**TASK DETAILS**: According to the Sharp Objects article, by what time does Adora insist that Amma be home?

**EXCERPT TO READ**:
====================
Until the end, anyway. Before the very last moments of Sharp Objects, it was difficult to picture a young girl holding down her former friends, strangling them, and then ripping their teeth out with pliers. (Yeesh, those end-credits scenes were haunting.) So Amma was passed over as a suspect, even though she had the means, the motive, and the opportunity. But if you paid careful attention, the hints began piling up the very first moment Amma appeared onscreen. Here were the four biggest clues that Amma was the killer.

Amma’s sneaking out

For an old house with creaky stairs, the Preaker manse never gave away when Amma was sneaking out to steal booze from the corner store with her roller-skating pals. Either Adora drugs herself into sleep oblivion at night or pretends not to hear the squeak of feet on hardwood, because Amma is all over town, doing whatever she pleases at any hour of the day or night. There’s a town-wide curfew in effect, and Adora makes a big deal about Amma’s safety, berating her that she absolutely must be home by 9 p.m. because, “It isn’t safe out there for little girls.” But she doesn’t chastise her for coming home late on the night that Camille and Amma both swallow some Oxys, drop some E, and down approximately a liter of liquor.

In other words, it was entirely possible for Amma to be out in the woods, away from home for hours and hours, taking her time to uproot all those teeth from her victims’ mouth. Or up and at ’em early enough to drag Natalie’s body from its hiding place to the alley where it’s found by that poor older couple. Chief Vickery and Richard wondered who would have enough time away from prying eyes to commit such gruesome crimes. The answer? A teenager when school is out.

“Women don’t kill like that”

The killer is almost always a man. In real life, studies posit that roughly 90 percent of all murders are committed by men. And despite the rise of juicy female antiheroes on TV, it’s natural instinct to assume that the monster who’s out there strangling little girls is a dude. But in Sharp Objects, it’s the women themselves who point out, over and over again, that a woman can be just as violent as a man.

For Calhoun Day, Amma wants to change Millie Calhoun’s story from one of victimhood (tied to a tree and raped) to empowerment (in Amma’s version, Millie raises up the first all-female militia in the state of Missouri and avenges her love). She may just be parroting her mother’s (very valid) talking point that history is written by men and therefore inclined to celebrate male achievements, but it’s still notable that Amma sees violent revenge as something to play at.

Her friends, too, are cognizant that women can be just as brutal as men. When Chief Vickery reminds the girls to be careful out on their roller skates at night, he remarks that a man could come tearing down the road and run them over. With a sassy toss of the shoulder, the girls reply, “Or she,” reminding him that a drunk who kills them could be a woman. That isn’t the first time someone reminded Vickery that women kill, either: In the second episode, Camille prods him to think beyond just Bob Nash and John Keene, saying, “Everybody thinks that a man is behind this and no one is looking at the women.” Vickery responds, “It doesn’t fit the profile. Women don’t kill like that … that violent.” Camille gets in the last word: “Until they do.”

The dollhouse

Amma’s dollhouse was always a little creepy, just by nature of it being an exact replica of the Preaker house (and because, you know, it’s a dollhouse, a place where dolls live). But Sharp Objects offered up quite a few clues that the dollhouse was more than just Amma’s “fancy.” In the second episode, as Vickery and Richard debate the killer’s M.O., the detective notes that Natalie was dumped in the middle of town and propped up “like a doll” — just seconds after the screen flashed an image of Amma carefully arranging her dollhouse.
====================
**STORED DATA**:
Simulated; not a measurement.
{"material": "amorphous SiO₂/largely crystalline HfO₂ with an oxide layer of 75% La and 25% Sn", "family": "dipole layers between amorphous silica and largely crystalline hafnia", "design": {"dopant": "Sn", "codopant": "La", "share": 75}, "added_cations_1e14_per_cm2": {"La": 5.44, "Sn": 1.81}, "method": "Learned potentials made this structure. NEP89 quenched the two films, and PET-MAD relaxed them, and then, with every mass set to 25 u, melted the middle of the stack at 5000 K, held it at 3200 K for 4.5 ps, cooled it to 1400 K in 9 ps and then to 100 K, and relaxed it. r²SCAN at 500 eV (PAW, Γ point, dipole correction) then relaxed it for up to 12 steps, towards 0.12 eV/Å. Atoms tagged 0 stayed where the potentials put them, and those tagged 2 moved as one body. The undoped stacks' and crystalline oxides' values were calculated beforehand in the DFT code, with the same PAW files. A threshold shift is the vacuum step of a blank, which is the same stack with a layer of HfO₂, less this stack's.", "check_against_measurements": "This method missed its check: for six elements, differences between mean shifts were 0.32 V off, where 0.25 was allowed and predicting no change gives 0.44. That supports a large change's direction, and not its size. The other quantities are unchecked. No measured shift was compared for Sn.", "limits": "There is no silicon channel, gate metal or fixed charge, and the layer was put at the interface by hand. The potentials have no explicit long-range electrostatics. PET-MAD's energies favour large dipoles more than r²SCAN's do, so it probably exaggerates differences between layers. The slab's free faces can set its gap. The melt's height is fixed by an assumed volume for each oxide, which the added thickness mostly repeats.", "note": "This is one small glass. Its step scatters from glass to glass by 0.6 to 1.2 V, depending on the layer, so only the mean of many is a prediction. A state's shares are as the DFT code divides it among the atoms, and another division would give other shares.", "zero_of_the_shifts": "The blank only adds HfO₂ to HfO₂, which should shift nothing, yet its vacuum step lies 0.26 ± 0.05 V from that of the stack with no layer, for an unknown cause. So the zero of these shifts is unsure by about that much, and those from the blank were mostly more negative than the measured ones.", "threshold_shift_of_all_cells_V": {"mean": -0.511, "standard_error": 0.065, "cells": 123, "mean_from_the_stack_with_no_layer": -0.237}, "r2SCAN": {"vacuum_step_hafnia_less_silica_eV": -1.381, "slab_gap_eV": 3.01, "highest_filled_state_shares": {"O": 0.95, "Si": 0.0, "Hf": 0.04, "La": 0.01, "Sn": 0.0}, "lowest_empty_state_shares": {"O": 0.57, "Si": 0.06, "Hf": 0.03, "La": 0.02, "Sn": 0.32}, "threshold_shift_V": 0.355, "largest_force_left_eV_per_angstrom": 1.179, "dopants": {"La": {"effective_coordination_number": 5.37, "oxygen_bond_angstrom": 2.419, "share_of_its_oxygens_on_Si": 0.44, "share_of_its_oxygens_on_Hf": 0.59}, "Sn": {"effective_coordination_number": 4.71, "oxygen_bond_angstrom": 2.043, "share_of_its_oxygens_on_Si": 0.9, "share_of_its_oxygens_on_Hf": 0.2}}, "Si_O_Si_bridges": 38, "oxygens_on_one_Si": 20, "O_O_bonds": 0}, "structure_from_the_learned_potentials": {"cell_angstrom": [10.5, 10.5, 29.0], "elements": "O Si O Si O O O O O O Si O Si O O O O Si O Si O O O Si O O Si O O O O Si Si Si O O Si O Si O O O O O O O Si Si Si O Si O Si Si O Si O O O O Si O Si Si O O O O O O Si O O Hf O O O O O O O Hf O O Hf O O Hf Hf Hf Hf O O O O O Hf O O O O O Hf O Hf Hf Hf O Hf O Hf Hf O O O Hf O Hf Hf O O O O Hf O O O O O O Hf O O Hf O O Hf O O Hf Hf O O O O O O La Sn Sn La O O O La O O O O La La La O O O", "tags": "100011000101101101011011100110011111000111001110001001111000010000000100112112122211122211122211212112212121122112112112212212222112221121122211111111111111111111111", "positions_angstrom": [[8.686, 1.572, 11.099], [8.499, 0.38, 6.387], [6.005, 5.307, 7.98], [9.253, 5.872, 6.922], [8.796, 9.805, 12.963], [7.187, 3.518, 9.598], [2.183, 1.842, 8.168], [8.112, 10.235, 7.83], [0.698, 2.908, 6.248], [6.389, 9.056, 9.512], [9.8, 2.844, 7.095], [10.402, 6.149, 10.262], [0.983, 2.138, 9.277], [5.594, 0.103, 7.361], [1.108, 3.718, 9.662], [3.195, 1.839, 14.936], [1.512, 9.627, 7.837], [6.431, 7.904, 10.705], [10.091, 1.973, 8.431], [9.252, 7.234, 9.802], [4.705, 3.987, 10.082], [7.318, 10.379, 5.375], [4.371, 10.5, 16.603], [4.887, 3.535, 11.662], [6.805, 8.354, 12.246], [7.854, 5.862, 6.09], [1.434, 7.113, 6.073], [2.35, 1.385, 17.514], [2.824, 8.396, 9.786], [1.994, 0.681, 5.808], [9.397, 4.352, 7.461], [1.178, 5.125, 10.498], [0.533, 10.264, 14.606], [3.031, 0.786, 16.151], [1.109, 4.688, 12.048], [4.937, 7.22, 10.766], [5.011, 2.874, 6.172], [5.503, 6.865, 5.872], [4.252, 7.87, 5.88], [7.712, 6.947, 10.316], [2.604, 5.851, 10.17], [0.796, 0.196, 13.019], [9.069, 6.907, 8.186], [4.816, 9.271, 5.164], [9.709, 8.762, 10.251], [3.667, 2.583, 12.118], [7.303, 2.16, 10.519], [2.5, 8.381, 8.228], [2.096, 2.129, 6.564], [8.59, 2.023, 6.365], [3.269, 7.21, 10.86], [5.71, 4.23, 5.591], [5.738, 3.947, 8.856], [6.499, 3.534, 17.196], [9.159, 7.111, 13.005], [8.153, 8.321, 13.273], [6.745, 9.323, 17.317], [1.685, 7.072, 7.693], [0.053, 6.23, 5.954], [9.991, 10.393, 6.081], [1.025, 9.971, 6.307], [6.56, 1.05, 9.614], [6.66, 10.376, 8.543], [6.28, 5.552, 6.379], [3.852, 8.416, 7.347], [5.303, 1.534, 5.29], [3.381, 3.003, 6.138], [5.571, 2.79, 7.717], [1.128, 8.597, 5.478], [6.584, 0.228, 14.955], [5.718, 0.02, 5.738], [2.946, 6.941, 5.387], [1.317, 5.568, 20.232], [9.809, 2.611, 19.868], [6.366, 9.427, 22.016], [5.133, 4.676, 12.744], [1.011, 0.176, 20.233], [6.364, 4.18, 22.017], [4.457, 9.458, 13.912], [8.117, 3.854, 23.828], [8.116, 9.105, 23.829], [4.614, 5.294, 22.311], [0.808, 4.068, 14.717], [2.278, 6.524, 15.578], [9.929, 6.253, 19.413], [9.865, 9.428, 22.013], [1.123, 1.412, 23.776], [8.115, 0.043, 22.303], [9.766, 9.749, 19.379], [2.845, 4.382, 19.33], [3.921, 5.992, 16.458], [9.868, 1.453, 21.822], [4.617, 1.412, 23.775], [2.862, 4.181, 22.018], [4.079, 2.783, 19.709], [4.343, 8.006, 16.895], [4.617, 0.042, 22.304], [1.513, 2.814, 19.687], [1.113, 3.852, 23.836], [0.747, 8.022, 19.485], [2.916, 6.498, 18.34], [6.366, 6.704, 21.826], [2.865, 7.958, 23.407], [9.591, 9.434, 17.381], [2.865, 2.705, 23.403], [5.546, 8.801, 15.337], [9.866, 2.707, 23.404], [7.576, 8.184, 14.864], [2.718, 1.127, 19.518], [1.111, 9.105, 23.83], [1.115, 5.292, 22.31], [8.267, 7.825, 17.178], [8.199, 0.007, 20.243], [2.868, 1.458, 21.816], [7.913, 2.807, 20.198], [2.77, 7.626, 19.893], [4.611, 3.852, 23.831], [6.315, 6.169, 19.559], [4.979, 9.405, 18.364], [9.868, 4.177, 22.017], [8.108, 1.415, 23.773], [2.913, 9.425, 18.866], [1.122, 6.664, 23.78], [1.114, 0.044, 22.302], [8.127, 5.581, 20.246], [2.87, 6.708, 21.823], [2.864, 9.432, 22.021], [9.865, 6.704, 21.826], [8.117, 6.664, 23.781], [7.939, 3.291, 16.515], [6.07, 2.256, 19.756], [6.364, 1.454, 21.817], [4.617, 9.101, 23.829], [6.366, 7.956, 23.408], [9.785, 1.32, 18.424], [5.45, 4.291, 16.162], [9.866, 7.96, 23.405], [4.487, 5.384, 20.234], [8.594, 7.93, 19.222], [6.363, 2.706, 23.401], [8.117, 5.294, 22.308], [4.616, 6.661, 23.785], [1.963, 10.183, 15.535], [4.798, 0.38, 19.914], [6.21, 1.944, 17.769], [9.94, 6.642, 17.366], [2.806, 4.258, 17.368], [0.623, 3.304, 16.746], [6.463, 5.238, 14.278], [9.927, 10.437, 11.429], [8.152, 0.85, 16.454], [10.014, 4.275, 18.749], [0.167, 8.707, 14.856], [5.154, 6.698, 14.941], [1.37, 8.207, 16.912], [6.759, 6.604, 17.694], [10.289, 1.065, 15.26], [4.952, 7.896, 19.682], [6.23, 2.486, 11.746], [0.838, 6.524, 13.589], [5.064, 0.997, 13.566], [1.544, 2.64, 13.136], [6.225, 4.216, 18.691], [2.543, 7.371, 12.265], [0.882, 1.159, 10.566]]}, "structure_after_r2SCAN": {"cell_angstrom": [10.5, 10.5, 29.0], "elements": "O Si O Si O O O O O O Si O Si O O O O Si O Si O O O Si O O Si O O O O Si Si Si O O Si O Si O O O O O O O Si Si Si O Si O Si Si O Si O O O O Si O Si Si O O O O O O Si O O Hf O O O O O O O Hf O O Hf O O Hf Hf Hf Hf O O O O O Hf O O O O O Hf O Hf Hf Hf O Hf O Hf Hf O O O Hf O Hf Hf O O O O Hf O O O O O O Hf O O Hf O O Hf O O Hf Hf O O O O O O La Sn Sn La O O O La O O O O La La La O O O", "tags": "100011000101101101011011100110011111000111001110001001111000010000000100112112122211122211122211212112212121122112112112212212222112221121122211111111111111111111111", "positions_angstrom": [[8.7, 1.554, 11.052], [8.499, 0.38, 6.387], [6.005, 5.307, 7.98], [9.253, 5.872, 6.922], [8.719, 9.399, 12.499], [7.216, 3.482, 9.537], [2.183, 1.842, 8.168], [8.112, 10.235, 7.83], [0.698, 2.908, 6.248], [6.347, 9.029, 9.441], [9.8, 2.844, 7.095], [10.416, 6.275, 10.31], [0.989, 2.234, 9.215], [5.594, 0.103, 7.361], [1.047, 3.849, 9.423], [2.99, 1.861, 14.383], [1.512, 9.627, 7.837], [6.356, 7.879, 10.601], [10.091, 1.973, 8.431], [9.288, 7.331, 9.731], [4.786, 4.109, 10.125], [7.318, 10.379, 5.375], [4.176, 10.769, 16.217], [5.079, 3.715, 11.703], [6.452, 8.368, 12.182], [7.854, 5.862, 6.09], [1.434, 7.113, 6.073], [2.213, 1.75, 17.016], [2.82, 8.457, 9.795], [1.994, 0.681, 5.808], [9.397, 4.352, 7.461], [1.195, 5.199, 10.314], [0.333, 10.252, 14.243], [2.829, 0.985, 15.705], [1.181, 4.702, 11.836], [4.919, 7.116, 10.574], [5.011, 2.874, 6.172], [5.503, 6.865, 5.872], [4.252, 7.87, 5.88], [7.799, 7.098, 10.404], [2.609, 5.88, 9.91], [0.745, 0.018, 12.683], [9.069, 6.907, 8.186], [4.816, 9.271, 5.164], [9.821, 8.857, 9.973], [3.766, 2.961, 12.202], [7.318, 2.16, 10.484], [2.5, 8.381, 8.228], [2.096, 2.129, 6.564], [8.59, 2.023, 6.365], [3.264, 7.155, 10.734], [5.71, 4.23, 5.591], [5.738, 3.947, 8.856], [6.201, 4.03, 16.651], [8.229, 6.716, 13.392], [7.784, 8.299, 13.161], [6.54, 9.791, 16.924], [1.685, 7.072, 7.693], [0.053, 6.23, 5.954], [9.991, 10.393, 6.081], [1.025, 9.971, 6.307], [6.516, 0.997, 9.682], [6.66, 10.376, 8.543], [6.28, 5.552, 6.379], [3.852, 8.416, 7.347], [5.303, 1.534, 5.29], [3.381, 3.003, 6.138], [5.571, 2.79, 7.717], [1.128, 8.597, 5.478], [6.129, 0.446, 14.253], [5.718, 0.02, 5.738], [2.946, 6.941, 5.387], [1.085, 5.945, 19.756], [9.541, 2.912, 19.375], [6.143, 9.851, 21.522], [5.734, 4.916, 12.571], [0.741, 0.638, 19.703], [6.141, 4.604, 21.524], [3.94, 9.472, 13.679], [7.894, 4.278, 23.334], [7.893, 9.53, 23.335], [4.391, 5.719, 21.817], [0.567, 4.23, 14.378], [2.146, 6.723, 15.17], [9.702, 6.603, 19.006], [9.642, 9.852, 21.519], [0.9, 1.836, 23.282], [7.892, 0.467, 21.809], [9.552, 10.129, 18.898], [2.66, 4.764, 18.945], [3.745, 6.302, 16.134], [9.645, 1.878, 21.328], [4.394, 1.836, 23.281], [2.64, 4.605, 21.524], [3.919, 3.151, 19.221], [4.118, 8.308, 16.521], [4.394, 0.466, 21.81], [1.308, 3.193, 19.124], [0.89, 4.276, 23.342], [0.535, 8.419, 19.02], [2.7, 6.862, 17.94], [6.142, 7.128, 21.332], [2.642, 8.382, 22.914], [9.363, 9.851, 16.914], [2.642, 3.129, 22.909], [5.274, 9.163, 15.0], [9.643, 3.132, 22.91], [7.439, 8.679, 14.74], [2.524, 1.513, 19.04], [0.888, 9.529, 23.336], [0.892, 5.717, 21.816], [8.073, 8.229, 16.791], [8.039, 0.563, 19.705], [2.645, 1.882, 21.322], [7.676, 3.287, 19.711], [2.552, 8.046, 19.473], [4.388, 4.276, 23.338], [6.08, 6.574, 19.119], [4.781, 9.751, 17.972], [9.646, 4.601, 21.523], [7.885, 1.839, 23.279], [2.713, 9.835, 18.454], [0.898, 7.089, 23.286], [0.891, 0.468, 21.809], [7.889, 5.993, 19.751], [2.647, 7.132, 21.33], [2.641, 9.857, 21.527], [9.642, 7.128, 21.332], [7.894, 7.088, 23.287], [7.463, 4.277, 15.52], [5.909, 2.618, 19.236], [6.141, 1.879, 21.323], [4.394, 9.526, 23.335], [6.143, 8.38, 22.914], [9.509, 1.888, 17.715], [5.07, 4.683, 15.654], [9.643, 8.384, 22.911], [4.291, 5.764, 19.764], [8.39, 8.369, 18.82], [6.14, 3.131, 22.907], [7.894, 5.718, 21.814], [4.393, 7.086, 23.291], [1.647, 10.395, 15.28], [4.654, 0.78, 19.397], [6.25, 2.454, 17.135], [9.688, 7.002, 16.96], [2.674, 4.62, 16.992], [0.519, 3.586, 16.518], [6.574, 5.596, 14.218], [9.917, 10.438, 11.195], [7.837, 1.077, 15.777], [9.771, 4.643, 18.322], [-0.012, 8.691, 14.524], [5.252, 7.012, 14.648], [1.179, 8.415, 16.569], [6.516, 7.034, 17.251], [9.909, 1.052, 14.573], [4.71, 8.268, 19.286], [6.281, 2.529, 11.716], [0.725, 6.45, 13.372], [4.626, 0.699, 12.579], [1.356, 2.672, 12.91], [5.975, 4.65, 18.148], [2.556, 7.191, 12.151], [0.91, 1.339, 10.554]]}, "run_times": ["melt and quench of 2 cells with the learned potential PET-MAD, 64 runs (165 atoms): 2,073 to 5,273 s each on 4 vCPUs (AMD EPYC, Intel Xeon).", "r²SCAN relaxation, 128 runs (165 atoms): 131 to 2,076 s each on 16 vCPUs (AMD EPYC, Intel Xeon).", "HSE06 single point, 4 runs (165 atoms): 405 to 463 s each on 16 vCPUs (AMD EPYC)."]}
====================
**EXPECTED ANSWER**: By 9 p.m.